Aside from some basic training in middle and high school many years ago, I'm new to sets (coming from the world of programming) and I'm trying to model a debugging process. I'm specifically trying to find a good way to describe the following idea:
The combined set of weighted failures corresponding to each weighted failure site in the set of weighted failure sites.
"Failure sites" are areas of my code that are failing.
"Weighted failure sites" are integers, each of which represents the subjective importance (high, medium or low) of its corresponding failure site.
"Failures" are something that can be identified through a non-mathematical, manual checking process where one looks at a "failure site" and identifies failures. Each failure site has one or more failures.
"Weighted failures" are numbers, each of which represents some kind of subjective judgement of the difficulty of understanding its corresponding failure (hard or easy).
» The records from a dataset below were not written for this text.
{"formula": "the gas-phase ion-pair formation e⁻ + AlCl2(OMe) → AlCl(OMe)⁺ + Cl⁻ + e⁻", "xc": "PBE0-D3(BJ)//ωB97X-D3(BJ)", "remark": "not checked against measurements", "thermochemical threshold at 0 K [eV]": 8.81}
{"formula": "dissociative ionization of gas-phase PbH2 by electron impact to give PbH⁺ + H + 2e⁻", "xc": "B2GP-PLYP-D3(BJ)//ωB97X-D3(BJ)", "remark": "not checked against measurements", "thermochemical threshold at 0 K [eV]": 9.30}
{"formula": "reaction CoH(CO)2(g) + e⁻ → Co(CO)2⁻(g) + H(g)", "xc": "PBE0-D3(BJ)//ωB97X-D3(BJ)", "remark": "not checked against measurements; a ground state's spin is unsure", "thermochemical threshold at 0 K [eV]": 1.28}
{"formula": "the gas-phase dissociative electron attachment e⁻ + SiI(OMe) → Si(OMe) + I⁻", "xc": "PBE0-D3(BJ)//ωB97X-D3(BJ)", "remark": "not checked against measurements", "thermochemical threshold at 0 K [eV]": 0.22}
{"formula": "gas-phase dissociative ionization e⁻ + Ta(NtBu)Br3 → TaBr3 + NtBu⁺ (rearranged) + 2 e⁻", "xc": "PBE0-D3(BJ)//ωB97X-D3(BJ)", "remark": "not checked against measurements; a ground state's spin is unsure", "thermochemical threshold at 0 K [eV]": 12.18}
{"formula": "gas-phase ion-pair formation e⁻ + Ti(NEtMe) → Ti⁻ + NEtMe⁺ (rearranged) + e⁻", "xc": "CCSD(T)//ωB97X-D3(BJ)", "remark": "not checked against measurements; a ground state's spin is unsure", "thermochemical threshold at 0 K [eV]": 8.15}
{"formula": "the gas-phase dissociative electron attachment e⁻ + SiH(OH) → SiH⁻ + OH", "xc": "ωB97M-V//ωB97X-D3(BJ)", "remark": "not checked against measurements", "thermochemical threshold at 0 K [eV]": 4.04}
{"formula": "reaction SeF4(g) + e⁻ → SeF3⁻(g) + F(g)", "xc": "CCSD(T)//ωB97X-D3(BJ)", "remark": "not checked against measurements", "thermochemical threshold at 0 K [eV]": 0.76}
ZrWSi (Pnma) by r²SCAN → zz component of the Zr electric-field-gradient tensor in its principal axis system 2.92 ×10²¹ V/m², asymmetry parameter η of the Zr EFG tensor 0.23, magnitude of the Zr quadrupole coupling constant 12.4 MHz, Zr NQR frequency ν_NQR (highest line) 3.69 MHz, zz component of the W electric-field-gradient tensor in its principal axis system -18.6 ×10²¹ V/m², asymmetry parameter η of the W EFG tensor 0.77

DFT results

At the B2GP-PLYP-D3(BJ)//ωB97X-D3(BJ) level, the capture of a free electron by vapor-phase Zr(SH)3 with dissociation to Zr(SH)2⁻ + SH (remark: not checked against measurements) shows a thermochemical threshold Eth(0 K) of 2.62 eV.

First-principles data

Crystal	Case	Theory	Remark	Effective formation energy (stoichiometric bulk reference, 300 °C) [eV]
adsorbed Al atom on the Al termination of D0_22-ordered Al<sub>3</sub>Hf(112)	as-cleaved surface cell kept, top atoms shifted to the lowest minimum found	r2SCAN	not checked against measurements; uses lower magnetic states in which it wasn't relaxed	0.54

Simulation summary

compound  space group  case  method  remark  atomic volume [Å³/atom]  expt.
BaO2Zn  Cmcm  -  AM05  -  15.3  BaO2Zn (P3121): volume 16.84 Å³/atom (diffraction)
Al3GaO4  P1  +2.4% uniaxial strain along [001]  PET-MAD-S 1.6 (machine-learned potential)  -  14.9  -
ordered Nb0.125Ta0.875  P4/mmm  -  PET-OMat-S (machine-learned potential)  -  18.3  -
RuB2-type B2Os  -  +2% biaxial strain in the (001) plane  TPSS  -  9.4  unstrained B2Os (Pmmn): volume 9.14 Å³/atom (diffraction)
InSn  Pm-3m  -  r2SCAN+rVV10  -  26.5  -
antiperovskite Cu3NPd  -  -  DFT-LDA  -  10.8  -
Zn5S3SeTe  R3m  -  DFT-LDA  -  20.9  -
Sc4NiIr3  I4/mmm  -  r²SCAN  -  16.4  -
MgPb2SnTe4  R3m  +2% biaxial strain in the (11-20) plane  r²SCAN  -  32.9  -
TiAuAl  F-43m  -  r²SCAN  -  18.6  -
As2Ba3Br3PSr3  Cm  +3.6% biaxial strain in the (010) plane  r²SCAN  -  37.4  -
B4 MgSe  -  -  r2SCAN+rVV10  -  26.0  -
Ba2O9V3  P21  -  r²SCAN  -  14.9  volume 14.70 Å³/atom (diffraction)
AgAsSc2Se2  I-4m2  -  DFT-LDA  -  26.0  -
ordered K0.5Li0.5CuBr2  I222  -  SCAN  -  27.2  -
Al2GaP3  P3m1  -1.6% uniaxial strain along [0001]  GFN1-xTB (tight binding)  -  21.6  -
wurtzite MnO  -  -  SCAN+rVV10  not the ground state  13.4  volume 13.26 Å³/atom (diffraction)
Mo2PtS8W  P-6m2  -  r2SCAN+D3(BJ)  -  18.3  -
AgBaBiSr  F-43m  +1.5% biaxial strain in the (111) plane  PET-OMAD-S (machine-learned potential)  -  34.1  -
NbMoRhAl  P4mm  -  OFR2  -  15.2  -
HfS3Se3Zr2  P1  -  HSE06+D3  -  24.5  -
Cu2GeMnS2Te2  Fmm2  -  SevenNet-l3i5 (machine-learned potential)  -  23.4  -
tetragonal HfO2  -  at 5 GPa  vdW-DF3-opt1  -  10.7  HfO2 (P21/c) at ambient pressure: volume 11.53 Å³/atom (diffraction)
AlB3GaN5  R3m  -0.75% biaxial strain in the (0001) plane  HSE  -  7.7  -
AgSi3Sr  I4mm  -1.2% biaxial strain in the (110) plane  PBEsol+D3(BJ)  -  18.3  -
ordered Mg0.5Cd0.5S0.5Se0.5  R3m  -  PET-MAD-S 1.6 (machine-learned potential)  -  25.7  -
ordered Zn0.5Hg0.5S  I-42d  -  r²SCAN  -  22.5  -
Ca2O4Zr  Pbam  -  SevenNet-l3i5 (machine-learned potential)  -  13.7  -
CCaN2  P63/mmc  -  PET-MAD-S 1.6 (machine-learned potential)  -  14.6  CCaN2 (R-3m): volume 14.54 Å³/atom (diffraction)
Au2NiSr  R3m  -  DFT-LDA  -  21.2  -
CSi7Sn2  R3m  +1.5% biaxial strain in the (0001) plane  GGA-PBEsol  -  20.9  -
Zr2AgIn  P4/mmm  -  HSE  -  20.8  -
DFT results

We ran r²SCAN on SrPd2P2 [P4/mmm] and found that its P–P nearest-neighbor distance is 2.30 Å, its Pd–P nearest-neighbor distance is 2.51 Å and its Sr–P nearest-neighbor distance is 3.19 Å.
Computed values

r2SCAN meta-GGA run on trigonal Ti₉N (space group No. 162) finished: net magnetic moment = 0.00 μB per atom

DFT results

HgLi<sub>3</sub> in Fm-3m / PBEsol / average DOS within approximately ±0.2 eV of the Fermi level 0.407 states/eV per atom / average v<sub>F</sub> 8.018 10⁵ m/s / shear modulus (VRH average) 10.50 GPa / Young's modulus (Voigt–Reuss–Hill average) 28.03 GPa / second-order elastic constant C<sub>11</sub> 31.73 GPa / second-order elastic constant C<sub>12</sub> 26.66 GPa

First-principles data

Compound  Symmetry  System  Functional  Electron band mass [mₑ]
orthorhombic MgZn3Se2Te2  Cmm2  -  PBEsol+U  0.12
orthorhombic Pb4SnSe2Te3  Imm2  (010)-plane biaxial strain: +4.5%  WC  0.16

MgZnCd2O4 (No. 6) by WC => hole mass (harmonic mean over directions) 0.382 m_e, energy of mixing from MgZn3O4 and MgCd3O4 in the Pm structure 1.788 meV/atom
Cd2I3Cl (No. 166), isolated sheet, 2-layer by PBE+D3(BJ) (remark: doubtful) => hole mass (harmonic mean over directions) 0.590 m_e
CsRbMnHgF6 (No. 216) by PBEsol+U (remark: doubtful) => hole mass (harmonic mean over directions) 1.123 m_e
InGaSe2 (No. 160) by PBE+D3(BJ) => hole mass (harmonic mean over directions) 0.120 m_e, shear modulus (Hill average) 17.24 GPa, Young's modulus (Hill average) 43.04 GPa, elastic constant C11 74.98 GPa, elastic constant C12 21.71 GPa
HfSn3S4Se4, sheet by DFT (LDA) => hole mass (harmonic mean over directions) 0.411 m_e
MgCdAl2In2S8 (No. 44) by DFT-r2SCAN (remark: doubtful) => hole mass (harmonic mean over directions) 1.104 m_e
Sn2SiGeS8 (C2) by DFT-PBEsol => hole mass (harmonic mean over directions) 0.808 m_e, energy of mixing from SiGe3S8 and Sn3SiS8 in the C2 structure -7.205 meV/atom
γ-TaNO by vdW-DF-cx (remark: doubtful) => hole mass (harmonic mean over directions) 1.097 m_e
Ga4Al2P3Sb2As (No. 8) by SCAN => hole mass (harmonic mean over directions) 0.172 m_e
ScInAl2N4 (No. 10) by DFT (LDA) (remark: doubtful) => hole mass (harmonic mean over directions) 0.539 m_e
CuI (No. 129), isolated sheet, 3-layer by r2SCAN+D3(BJ) => hole mass (harmonic mean over directions) 0.580 m_e
Mo3S4Se2 (No. 8), isolated sheet, 1-layer by DFT (LDA) (remark: doubtful) => hole mass (harmonic mean over directions) 0.619 m_e
ZnSc2O4 (No. 160) by DFT-PBE (remark: doubtful) => hole mass (harmonic mean over directions) 2.465 m_e
GaAlIn2O6 (No. 6) by DFT-PBE => hole mass (harmonic mean over directions) 1.595 m_e
HfZrS2Se2 (P2/m) by GLLB-SC => hole mass (harmonic mean over directions) 0.533 m_e
LaYO2I2 (Imma) by DFT (LDA) (remark: doubtful) => hole mass (harmonic mean over directions) 0.585 m_e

So far, my best attempt to model these concepts looks like this:
$\text{Weighted high-importance failure sites: }S_h = \{4s_h \mid s_h \in \text{???}\}$
$\text{Weighted medium-importance failure sites: }S_m = \{2s_m \mid s_m \in \text{???}\}$
$\text{Weighted low-importance failure sites: }S_l = \{s_l \mid s_l \in \text{???}\}$
$\text{Weighted failure sites (all): } S = S_h \bigcup S_m \bigcup S_l$
$\text{Weighted hard failures: } F_h(s) = \{ f_h \mid f_h \in \text{???} \}$
$\text{Weighted easy failures: } F_e(s) = \{ 0.5f_e \mid f_e \in \text{???} \}$
$\text{Weighted failures (all): } \forall S; s \in S; F = (F_h(s_1) \bigcup F_e(s_1)) \bigcup (F_h(s_2) \bigcup F_e(s_2)) \bigcup \dots (F_h(s_n) \bigcup F_e(s_n))$
How can I finish my model and/or simplify it? Does any of this make sense? Am I totally off?
UPDATE: I've discovered that 1) sets can't have duplicate elements and 2) that multisets are a thing. Here's a better way, I think, to represent weighted failure sites:
$S_{hw} = \{\!\{ 4^{|S_h|} \}\!\}$
$S_{mw} = \{\!\{ 2^{|S_m|} \}\!\}$
$S_{lw} = \{\!\{ 1^{|S_l|} \}\!\}$
$S_w = S_{hw} \uplus S_{mw} \uplus S_{lw}$
Where $S_h$, $S_m$ and $S_l$ are sets or multisets (doesn't matter here, as long as there is one element per failure site) representing the failure sites and $S_w$ is a multiset of all the weighted failure sites (or rather, failure site weights). I guess it's OK to just leave those undefined since their use is merely symbolic...?
But now, I don't know how to generate multisets of weighted failures from my weighted failure sites multiset.